Optimize Wormhole Ethereum core contract (and other contracts)

[ali-bahjati]

Hi,

I am a contributor to the Pyth network. We are using Wormhole to send our prices cross-chain and call Wormhole core contract on our target chains to verify the price VAAs. Recently, @njkumr and I have been working on optimizing our Ethereum contract to reduce the price update cost on EVM networks. By profiling the gas usage of our transactions (using Tenderly), we realized that parseAndVerifyVM uses 139k gas on Ethereum and 114k gas on BNB. It is about 30% of our transactions' total gas usage. As our prices will be updated frequently, we would like to save as much gas as possible.
For this reason, we like to discuss optimizing the Wormhole core contract. Not only it benefit us, but it will also benefit the token bridge and all other protocols using Wormhole. If we get positive feedback, we would love to contribute to implementing them.

We created a few benchmark tests to measure our gas usage in a mainnet-like environment and started optimizing our contracts according to the benchmark results. We used a couple of tricks that helped us save substantial gas, and we believe we can also use those tricks in the Wormhole contract. We tried to implement these improvements in our (old) version of Wormhole and could save around 38k gas (measured by our benchmark tests) which is about 30% gas improvement for the Wormhole core contract.

Here are the improvements that we have tried:
Parse and verify a VM (VAA) in place (18.7k gas save): Currently, the Wormhole core contract parses the VM first and stores it in the memory. Then, the contract verifies the parsed VM. Storing ~13 signatures in the memory costs a lot of gas. Instead, we can verify the signatures in place without storing them in the memory. By doing so, we can save 18k gas. This is the modified Message.sol. We made a similar improvement to process our encoded data in place and saved a lot of gas.

Remove out-of-bound checks in BytesLib (8k gas save): Every operation in BytesLib checks whether it's not reading given bytes out of bound. However, we can check the size of a VM only once and remove this check from BytesLib. Making this change will reduce parseAndVerifyVM gas usage by 8k. This PR achieves the same thing on Pyth. Please note that adding an extra check for the size of the VM is necessary.

Make parsing (mathematically) unchecked (5.8k gas save): As solidity 0.8.0, all math operations are checked and will revert on overflow/underflow. However, when parsing a VM there is no complicated math operation, and we can wrap it in unchecked to avoid these checks. Doing the same in Pyth helped us to save ~7.4k gas.

# # # #

EXERCISE SET:
1 > Answer these questions from the Wormhole optimization post.
(a) How much gas does parseAndVerifyVM use on BNB?
(b) What tool was used to profile the gas usage of the transactions?
(c) How much gas did making parsing unchecked save in Pyth?
2 > List every improvement the Wormhole optimization post says was tried, each with the gas saving given in its heading.

# # # #

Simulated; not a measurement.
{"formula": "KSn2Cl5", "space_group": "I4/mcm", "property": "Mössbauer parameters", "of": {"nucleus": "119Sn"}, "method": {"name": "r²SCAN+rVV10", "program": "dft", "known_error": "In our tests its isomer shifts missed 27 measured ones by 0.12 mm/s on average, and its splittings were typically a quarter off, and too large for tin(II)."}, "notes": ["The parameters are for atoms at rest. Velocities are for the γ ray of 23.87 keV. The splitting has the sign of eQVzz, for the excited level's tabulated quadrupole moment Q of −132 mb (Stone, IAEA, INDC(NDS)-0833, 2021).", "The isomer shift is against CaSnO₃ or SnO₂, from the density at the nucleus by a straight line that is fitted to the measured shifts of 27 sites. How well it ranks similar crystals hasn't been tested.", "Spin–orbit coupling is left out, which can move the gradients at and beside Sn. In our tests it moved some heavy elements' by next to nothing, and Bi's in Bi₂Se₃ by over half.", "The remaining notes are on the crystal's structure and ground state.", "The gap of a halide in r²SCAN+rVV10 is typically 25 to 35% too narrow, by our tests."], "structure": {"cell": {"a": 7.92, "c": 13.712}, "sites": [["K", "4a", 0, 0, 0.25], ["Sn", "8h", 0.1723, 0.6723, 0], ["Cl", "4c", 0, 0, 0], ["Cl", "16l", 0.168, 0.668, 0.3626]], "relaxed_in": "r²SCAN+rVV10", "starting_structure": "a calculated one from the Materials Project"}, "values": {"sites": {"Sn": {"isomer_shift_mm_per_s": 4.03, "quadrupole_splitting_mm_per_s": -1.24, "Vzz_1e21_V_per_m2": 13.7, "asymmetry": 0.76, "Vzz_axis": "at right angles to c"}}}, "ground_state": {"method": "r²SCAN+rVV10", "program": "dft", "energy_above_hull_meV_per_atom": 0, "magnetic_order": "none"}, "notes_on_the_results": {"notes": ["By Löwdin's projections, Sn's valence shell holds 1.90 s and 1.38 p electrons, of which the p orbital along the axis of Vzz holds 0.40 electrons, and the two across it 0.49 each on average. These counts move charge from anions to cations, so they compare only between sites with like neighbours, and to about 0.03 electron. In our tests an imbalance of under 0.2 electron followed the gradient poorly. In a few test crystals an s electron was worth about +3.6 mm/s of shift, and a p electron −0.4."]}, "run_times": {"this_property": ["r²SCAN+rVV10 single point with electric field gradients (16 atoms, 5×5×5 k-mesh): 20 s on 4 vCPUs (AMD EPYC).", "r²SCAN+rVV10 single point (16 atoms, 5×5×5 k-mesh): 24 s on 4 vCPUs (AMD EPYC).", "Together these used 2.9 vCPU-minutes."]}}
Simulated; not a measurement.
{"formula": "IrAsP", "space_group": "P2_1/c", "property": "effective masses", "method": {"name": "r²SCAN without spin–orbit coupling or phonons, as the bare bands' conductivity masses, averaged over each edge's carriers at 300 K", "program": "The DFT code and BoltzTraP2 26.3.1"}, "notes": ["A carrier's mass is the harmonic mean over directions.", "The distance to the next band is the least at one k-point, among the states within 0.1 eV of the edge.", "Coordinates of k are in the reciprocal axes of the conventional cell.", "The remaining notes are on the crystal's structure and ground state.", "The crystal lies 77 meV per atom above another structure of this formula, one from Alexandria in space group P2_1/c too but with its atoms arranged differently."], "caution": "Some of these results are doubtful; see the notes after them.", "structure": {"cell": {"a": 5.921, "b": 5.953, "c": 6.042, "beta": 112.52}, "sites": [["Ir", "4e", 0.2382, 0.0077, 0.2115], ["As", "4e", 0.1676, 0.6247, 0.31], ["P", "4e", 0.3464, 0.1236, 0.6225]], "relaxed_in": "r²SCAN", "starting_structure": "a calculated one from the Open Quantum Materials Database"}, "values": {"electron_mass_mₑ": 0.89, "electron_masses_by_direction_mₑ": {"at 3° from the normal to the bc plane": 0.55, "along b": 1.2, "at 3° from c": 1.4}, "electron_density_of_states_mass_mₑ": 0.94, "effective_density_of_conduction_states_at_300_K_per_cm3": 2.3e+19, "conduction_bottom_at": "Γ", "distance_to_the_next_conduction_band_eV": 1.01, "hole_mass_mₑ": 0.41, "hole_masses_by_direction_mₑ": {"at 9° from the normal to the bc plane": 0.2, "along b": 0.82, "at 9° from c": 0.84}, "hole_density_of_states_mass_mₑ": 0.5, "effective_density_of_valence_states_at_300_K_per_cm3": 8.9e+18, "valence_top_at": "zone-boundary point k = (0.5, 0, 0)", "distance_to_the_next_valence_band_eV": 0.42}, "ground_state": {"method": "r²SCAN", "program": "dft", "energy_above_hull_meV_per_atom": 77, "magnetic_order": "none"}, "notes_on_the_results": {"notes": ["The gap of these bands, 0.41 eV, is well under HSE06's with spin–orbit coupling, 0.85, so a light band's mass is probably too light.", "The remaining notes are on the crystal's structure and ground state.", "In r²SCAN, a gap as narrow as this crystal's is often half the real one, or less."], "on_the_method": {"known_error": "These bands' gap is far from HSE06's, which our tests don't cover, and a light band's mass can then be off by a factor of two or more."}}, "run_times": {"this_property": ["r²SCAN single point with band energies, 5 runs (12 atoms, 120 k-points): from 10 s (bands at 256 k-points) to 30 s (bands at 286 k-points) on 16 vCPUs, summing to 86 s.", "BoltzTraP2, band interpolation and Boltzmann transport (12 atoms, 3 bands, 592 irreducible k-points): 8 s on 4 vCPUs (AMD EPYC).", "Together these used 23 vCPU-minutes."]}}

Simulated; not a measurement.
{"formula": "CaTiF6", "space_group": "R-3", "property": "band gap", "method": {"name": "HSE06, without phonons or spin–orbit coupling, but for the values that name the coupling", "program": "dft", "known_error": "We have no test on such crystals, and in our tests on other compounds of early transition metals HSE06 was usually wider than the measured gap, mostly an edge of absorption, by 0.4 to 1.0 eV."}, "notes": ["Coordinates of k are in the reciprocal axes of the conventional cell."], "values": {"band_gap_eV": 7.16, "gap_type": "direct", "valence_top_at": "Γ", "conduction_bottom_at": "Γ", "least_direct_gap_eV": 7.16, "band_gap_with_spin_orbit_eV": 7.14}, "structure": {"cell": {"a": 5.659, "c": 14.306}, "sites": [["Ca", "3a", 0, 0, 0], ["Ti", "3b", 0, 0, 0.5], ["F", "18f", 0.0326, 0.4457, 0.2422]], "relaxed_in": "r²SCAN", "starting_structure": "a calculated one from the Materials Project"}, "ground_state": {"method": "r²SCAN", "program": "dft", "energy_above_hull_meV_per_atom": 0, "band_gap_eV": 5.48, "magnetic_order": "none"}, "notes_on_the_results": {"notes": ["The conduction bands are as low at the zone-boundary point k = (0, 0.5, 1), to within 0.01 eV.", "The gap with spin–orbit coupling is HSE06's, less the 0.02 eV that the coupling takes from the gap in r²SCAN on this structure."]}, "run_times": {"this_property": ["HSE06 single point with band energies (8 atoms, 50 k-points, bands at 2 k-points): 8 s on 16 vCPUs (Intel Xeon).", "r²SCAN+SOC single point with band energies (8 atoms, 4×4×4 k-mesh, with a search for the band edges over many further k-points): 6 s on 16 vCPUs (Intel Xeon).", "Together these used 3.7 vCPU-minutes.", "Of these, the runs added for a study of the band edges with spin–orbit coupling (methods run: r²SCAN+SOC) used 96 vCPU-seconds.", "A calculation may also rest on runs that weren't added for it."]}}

# # # #

SOLVED PROBLEMS:
1 >
(a) 114k gas.
(b) Tenderly.
(c) About 7.4k gas.

2 >
- Parse and verify a VM (VAA) in place: 18.7k gas
- Remove out-of-bound checks in BytesLib: 8k gas
- Make parsing (mathematically) unchecked: 5.8k gas